Question

(a) What is wrong with the following equation?

\(\frac{{{x^2} + x - 6}}{{x - 2}} = x + 3\)

(b) In view of part (a), explain why the equation

\(\mathop {\lim }\limits_{x \to 2} \frac{{{x^2} + x - 6}}{{x - 2}} = \mathop {\lim }\limits_{x \to 2} \,x + 3\)

is correct

Short answer

1. This equation does not hold for \(x = 2\).
2. As \(x\) approaches 2, both sides of the equation become equal.

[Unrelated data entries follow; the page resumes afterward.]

Crystal & Space group & System & Functional & Remark & Result \\
\hline
In(SeH)Se & Pna21 & - & ML-r2SCAN & - & mh* 1.21 m₀ \\
amorphous Ti–Pb–Nb–O (18.8 at.% Ti, 14.6 at.% Pb, 4.1 at.% Nb and 62.5 at.% O) & - & - & ML-r2SCAN & a learned potential made the glass & static relative permittivity εr 27.4 \\
Mn₅SeS₄ & I4̄m2 & Se on the Mn site (Se_Mn) & ML-r2SCAN with HSE06 band edges & further charges may be stable & (+/0) thermodynamic transition level above the valence band edge 0.70 eV \\
Cu3Ni5Ge2As6 & P-4n2 & (001) surface & ML-RPBE & - & E_ads(H) from RPBE 0.10 eV \\
Nb₂WNi₉ & P4/mmm & - & ML-r2SCAN & - & formation enthalpy -0.12 eV/atom \\
CuSbMn & Pnma & neutral Cu vacancy (V_Cu), copper-rich environment & ML-r2SCAN & - & formation enthalpy -0.04 eV \\
Ca₇YCu₈O₁₆ & I4/mmm & - & ML-r2SCAN+U & - & bulk elastic modulus 136 GPa \\
SbH₃SO₄F₆ & P1̄ & - & ML-r2SCAN+rVV10 & - & CBM effective mass 1.07 m₀ \\
CuAu(101) on HfSi(210) (FeB structure) & - & - & ML-r2SCAN+rVV10 & this method failed a lab check & W_sep 2.72 J/m2 \\
HfSr₂ & I4/mmm & - & ML-r2SCAN & - & shear modulus G 12.6 GPa \\
CdZnInOF₅ & Pc & - & ML-r2SCAN and r2SCAN+rVV10 & - & εs 9.0 \\
C12H16BaCs2N12O16 & C2/m & - & ML-HSE06 & - & estimated bandgap 6.37 eV \\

SrCa7TiGa16Ge7 (Pmm2) | ML-r²SCAN | reflectance trough wavelength: 508 nm
Fe<sub>4</sub>Ni<sub>8</sub>Ru<sub>3</sub>Mg (No. 221) | ML-r²SCAN | spontaneous magnetization: 1.318 T
Ca4Al3B4AuO16 (Pmmn), at 300 K | ML-r²SCAN | percent of lattice heat conduction due to interband phonon tunneling: 12.0
Y<sub>3</sub>Co<sub>13</sub>B<sub>2</sub> (No. 191) | ML-r²SCAN | resistivity scaling figure of merit ρλ for the best axis: 14.6 ×10⁻¹⁶ Ω m²
La2AlGe (Amm2) | ML-r²SCAN | lowest plasma frequency ω<sub>p</sub>: 1.45 eV
CaSc<sub>8</sub>Zn<sub>8</sub>Cu<sub>8</sub>Pd<sub>7</sub> (No. 119) | ML-r²SCAN | intensity reflection coefficient at 633 nm: 57.8 %
SrHgInSe<sub>3</sub> (No. 11), temp. 300 K | ML-r²SCAN+rVV10 | lattice contribution to the thermal diffusivity: 0.46 mm²/s
Pt<sub>5</sub>AlMo<sub>4</sub> (No. 123) | ML-r²SCAN | C<sub>66</sub>: 84.6 GPa
NaGaSi (No. 12) | ML-r²SCAN | lowest bare plasma energy over all polarisations: 1.40 eV
Ba<sub>14</sub>ZnPd<sub>10</sub>Se<sub>14</sub>O<sub>21</sub> (No. 4), temp. 300 K | ML-r²SCAN | heat-capacity-weighted anharmonic linewidth-to-frequency ratio in percent: 2.87
Nb<sub>2</sub>V<sub>4</sub>C<sub>3</sub>P<sub>3</sub> (No. 15) | ML-r²SCAN | intensity reflection coefficient at 650 nm: 53.6 %
MnNiGe<sub>4</sub> (No. 10) | ML-r²SCAN+rVV10 | C<sub>13</sub>: 48 GPa
MgTiIrGa (No. 216) | ML-r²SCAN | largest phonon frequency in the Brillouin zone: 354 cm^-1
C<sub>19</sub>H<sub>12</sub>BrN (No. 2) | ML-r²SCAN+rVV10 shifted to the HSE06 gap | α at 589 nm (direct transitions only): 0.0 per μm
Ba2Sr2Ca3 (R-3m) | ML-r²SCAN | negative ratio of transverse to axial strain: 0.277
NH<sub>4</sub>Rb<sub>4</sub>Mn<sub>2</sub>Cl<sub>9</sub> (No. 119) | ML-r²SCAN+rVV10 | energy separation to the next valence band of the same spin: 0.018 eV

A fitted model's guesses for real and hypothetical materials (not first-principles results)

ML-r²SCAN+rVV10 with HSE06 band edges run on monolayer arsenene on Au(111) (remark: this method failed a lab check) finished: Ec − EF at the interface = 0.71 eV
ML-r²SCAN+rVV10 run on Ti3C2Cl2/single-layer GeSe contact finished: unrelaxed W_sep = 0.27 J/m2
ML-r²SCAN+rVV10 run on cubic Pb2PoTe in Fd-3m finished: static dielectric constant = 186
ML-DFT (r2SCAN) run on monoclinic PtSr2TeO6 in C2/m finished: high-frequency dielectric constant ε∞ (r2SCAN) = 4.43
ML-DFT (r2SCAN) run on orthorhombic RhCa3Ge3 (130) in Cmcm finished: WF = 3.37 eV
ML-DFT (r2SCAN) run on orthorhombic InTlO3 in Pnma finished: modulus of rigidity = 58 GPa
ML-DFT (r2SCAN) run on tetragonal Co2Ba3O6 in I4/mmm (remark: without LO-TO splitting) finished: top zone-centre optical mode = 542 cm⁻¹
ML-r²SCAN with HSE06 band edges run on Si (100) with a ScPd2Ga overlayer (remark: this method failed a lab check) finished: Ec − EF at the interface = 0.34 eV
ML-r²SCAN with HSE06's shift run on a-Y0.48Hf0.37Ta0.15O1.835 (remark: a learned potential made the glass; this method failed a lab check) finished: estimated optical band gap Eg from the Tauc plot = 5.14 eV
an ML model of the study of a defect (r²SCAN+rVV10, against HSE06's band edges, with one trapped carrier's self-interaction removed) run on Rb3K3Sn2O3I4 in P-3m1, Te on I's site (remark: further charges may be stable) finished: ΔHf of the defect at EF = E_VBM + Eg/2 in its most favorable growth limit = 0.22 eV
ML-DFT (r2SCAN) run on tetragonal Pt12MoSc3 in P4/mmm finished: formation energy per atom = -0.90 eV per atom
ML-DFT (r2SCAN) run on tetragonal SnBeLi2Se4 in I-4 finished: hole effective mass = 0.81 m_e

The reason is on calculating \(\mathop {\lim }\limits_{x \to a} f\left( x \right)\), the point \(x = 2\) is never considered.

Step-by-step solution

Analyze the given equation for any discontinuity

The first equation is\(\frac{{{x^2} + x - 6}}{{x - 2}} = x + 3\).

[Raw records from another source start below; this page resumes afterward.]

Estimates, from a fitted model

Columns: ML-estimated band gap E_g [electron volts]; ML-estimated volume per atom [Å^3]; ML-estimated static dielectric constant
YbV<sub>2</sub>Bi<sub>0.95</sub>La<sub>0.05</sub>O<sub>8</sub>: 2.7 13.67 20.0
LiZn0.96Cd0.04PS4: 3.3 21.0 7.9
cobalt nickel oxide (Co<sub>2.76</sub>Ni<sub>0.24</sub>O<sub>4</sub>): 1.4 9.38 11.4
WS<sub>1.9</sub>O<sub>0.1</sub> (R3m, no. 160): 2.1 17.76 11.5
NaAg<sub>2</sub>TeS<sub>6</sub>: 1.9 23.4 11.7
Ti3Cd2Ag3S8: 0.9 19.47 35.0
calcium silver oxide (CaAg<sub>6</sub>O<sub>4</sub>): 1.8 15.70 10.8
zinc palladium mercury iodide (Zn<sub>0.4</sub>Pd<sub>1.6</sub>HgI<sub>4</sub>): 1.7 33.5 10.4
Sn0.11Pb0.89Se: 0.10 28.6 292
Rb1.2Cs0.8Te (Pnma): 3.2 48.7 6.8
BaGe<sub>5</sub>Te<sub>8</sub>Au<sub>2</sub>: 0.66 28.6 32.3
tin mercury sulfide (Sn<sub>2</sub>Hg<sub>5</sub>S<sub>7</sub>): 1.8 24.6 20.5
strontium rhenium iron oxide (Sr<sub>4</sub>Re<sub>2</sub>FeO<sub>12</sub>): 1.1 12.59 24.2
RbDy0.92Er0.08O2: 5.2 17.20 13.7
Sr<sub>2</sub>SiSb<sub>4</sub>S<sub>10</sub>: 2.1 24.6 25.2
cesium bismuth telluride (CsBiTe<sub>2</sub>): 0.54 40.3 32.6
CsCa0.98Tm0.02Cl0.67Br2.33: 6.8 35.7 7.9
SbI: 0.9 37.5 23.4
copper zinc oxide (Cu<sub>0.04</sub>Zn<sub>0.96</sub>O): 3.2 11.92 9.0
cesium neodymium magnesium telluride (CsNdMgTe<sub>3</sub>): 2.1 38.2 11.3
K3HoSi2S7: 3.4 25.6 8.9
calcium neodymium tantalum oxide (Ca<sub>3</sub>NdTa<sub>7</sub>O<sub>22</sub>): 4.2 12.61 36.6
YYb<sub>0.7</sub>Sc<sub>0.3</sub>Si<sub>2</sub>O<sub>7</sub> (C2, no. 5): 4.1 12.51 9.5
potassium rubidium gallium sulfide (K<sub>0.97</sub>Rb<sub>0.03</sub>GaS<sub>2</sub>): 3.6 25.1 8.5
lithium sodium oxide (Li<sub>1.97</sub>Na<sub>0.03</sub>O<sub>2</sub>): 3.0 8.44 8.8
SrCrSeF: 1.4 19.32 11.1
K<sub>1.8</sub>Rb<sub>0.2</sub>Pb<sub>3</sub>C<sub>3</sub>O<sub>9</sub>F<sub>2</sub>: 4.3 14.85 21.7
iron nickel sulfide (FeNiS<sub>2</sub>): 0.42 15.44 16.5
P0.85Al0.15SI (Pnma): 2.2 31.1 9.4
Ca<sub>3</sub>Fe<sub>2</sub>O<sub>4.95</sub>B<sub>0.05</sub>Cl<sub>2</sub>: 2.1 14.31 14.3
praseodymium zirconium oxide (Pr<sub>3</sub>ZrO<sub>7</sub>): 4.4 14.74 26.6
Zn1.07Ga1.94Ni0.1O3.9: 4.3 10.42 9.9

Task: estimate the ML-r2SCAN meta-GGA result for ordered Ca1.5Sr0.5Ga (Cmmm, No. 65).
Answer: localised surface plasmon Q factor (−ε1/ε2) for 633 nm light 0.89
formula, method, remark, ideal work of separation [J/m^2]
thortveitite-structured scandium disilicate (111)/tin(100) interface, ML-r²SCAN+rVV10, this method failed a lab check, 0.42
antifluorite-structured lithium oxide (111)/silver(111) interface, ML-r²SCAN+rVV10, this method failed a lab check, 0.56
silica(0001) (quartz type)/titanium aluminide (101) interface, ML-r²SCAN+rVV10, this method failed a lab check, 0.23
Ga-terminated 211 MAX-structured Ti₂GaC(0001)/silver(111) interface, ML-r²SCAN+rVV10, this method failed a lab check, 2.22
Ga(010) on N-ended Ta2N(0001) (ε-Fe2N structure), ML-r²SCAN+rVV10, this method failed a lab check, 1.51
orthorhombic perovskite-structured lanthanum scandate (010)/AgMg(110) interface, ML-r²SCAN+rVV10, this method failed a lab check, 1.56
rock salt-structured strontium oxide (110)/gold(111) interface, ML-r²SCAN+rVV10, this method failed a lab check, 1.19
β-NaFeO2-structured magnesium silicon nitride (100)/bismuth(0001) interface, ML-r²SCAN+rVV10, this method failed a lab check, 0.62
orthorhombic perovskite-structured yttrium orthoaluminate (100)/gallium(010) interface, ML-r²SCAN+rVV10, this method failed a lab check, 1.06
germanium dioxide (101) (rutile type)/cadmium(0001) interface, ML-r²SCAN+rVV10, this method failed a lab check, 0.85
rock salt-structured potassium chloride (110)/aluminum(111) interface, ML-r²SCAN+rVV10, this method failed a lab check, 0.28
Os(0001) on YTaO4(010) (M′-fergusonite structure), ML-r²SCAN+rVV10, this method failed a lab check, 0.91
Zr(0001) on LaAlO3(11−20) (rhombohedral perovskite structure), ML-r²SCAN+rVV10, this method failed a lab check, 2.15
rutile-structured ruthenium dioxide (100)/lead(001) interface, ML-r²SCAN+rVV10, this method failed a lab check, 1.23
delafossite-structured PdCoO₂(011̄2)/rhodium(111) interface, ML-r²SCAN+rVV10, this method failed a lab check, 2.49
antifluorite-structured lithium oxide (111)/nickel(111) interface, ML-r²SCAN+rVV10, this method failed a lab check, 0.73
tugarinovite-structured molybdenum dioxide (1̄01)/chromium(110) interface, ML-r²SCAN+rVV10, this method failed a lab check, 3.04
wolframite-structured indium tantalate (010)/lead(111) interface, ML-r²SCAN+rVV10, this method failed a lab check, 0.68
molybdenum disilicide-structured tungsten disilicide (110)/rhenium(0001) interface, ML-r²SCAN+rVV10, this method failed a lab check, 5.10
Pt3Sn(111) on V-ended V3Si(001) (A15 structure), ML-r²SCAN+rVV10, this method failed a lab check, 4.17
MnP-structured nickel germanide (011)/barium(110) interface, ML-r²SCAN+rVV10, this method failed a lab check, 2.05
zircon-structured yttrium orthovanadate (110)/potassium(110) interface, ML-r²SCAN+rVV10, this method failed a lab check, 0.72
C49-structured zirconium disilicide (001)/CuAu(101) interface, ML-r²SCAN+rVV10, this method failed a lab check, 2.60
CoAl(110) on ZrO2(001) (baddeleyite structure), ML-r²SCAN+rVV10, this method failed a lab check, 1.60
Mo-terminated A15-structured trimolybdenum silicide (001)/silver(111) interface, ML-r²SCAN+rVV10, this method failed a lab check, 2.48
trigonal boria-structured boron oxide (011̄1)/antimony(0001) interface, ML-r²SCAN+rVV10, this method failed a lab check, 0.19
CoAl(110) on HfC(001) (rock salt structure), ML-r²SCAN+rVV10, this method failed a lab check, 2.64
B-terminated aluminium diboride-structured hafnium diboride (0001)/platinum(111) interface, ML-r²SCAN+rVV10, this method failed a lab check, 4.57
rock salt-structured titanium nitride (110)/lead(001) interface, ML-r²SCAN+rVV10, this method failed a lab check, 1.54
W-terminated CuAl2-structured ditungsten boride (001)/aluminum(001) interface, ML-r²SCAN+rVV10, this method failed a lab check, 4.29
rock salt-structured sodium fluoride (110)/iron(110) interface, ML-r²SCAN+rVV10, this method failed a lab check, 0.76
spinel-structured magnesium aluminate (001)/beryllium(0001) interface, ML-r²SCAN+rVV10, this method failed a lab check, 0.51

In this equation, the left side has a rational polynomial, which is not defined for\(x = 2\), or its denominator becomes 0 for\(x = 2\).

Whereas the right part is a monomial, which is defined for all\(x\).

Thus, this equation does not hold for \(x = 2\).

Use the definition of limit

The equation does not hold for\(x = 2\), but as\(x\)approaches 2, both sides of the equation become equal.

The reason is on calculating \(\mathop {\lim }\limits_{x \to a} f\left( x \right)\), the point \(x = 2\) is never considered.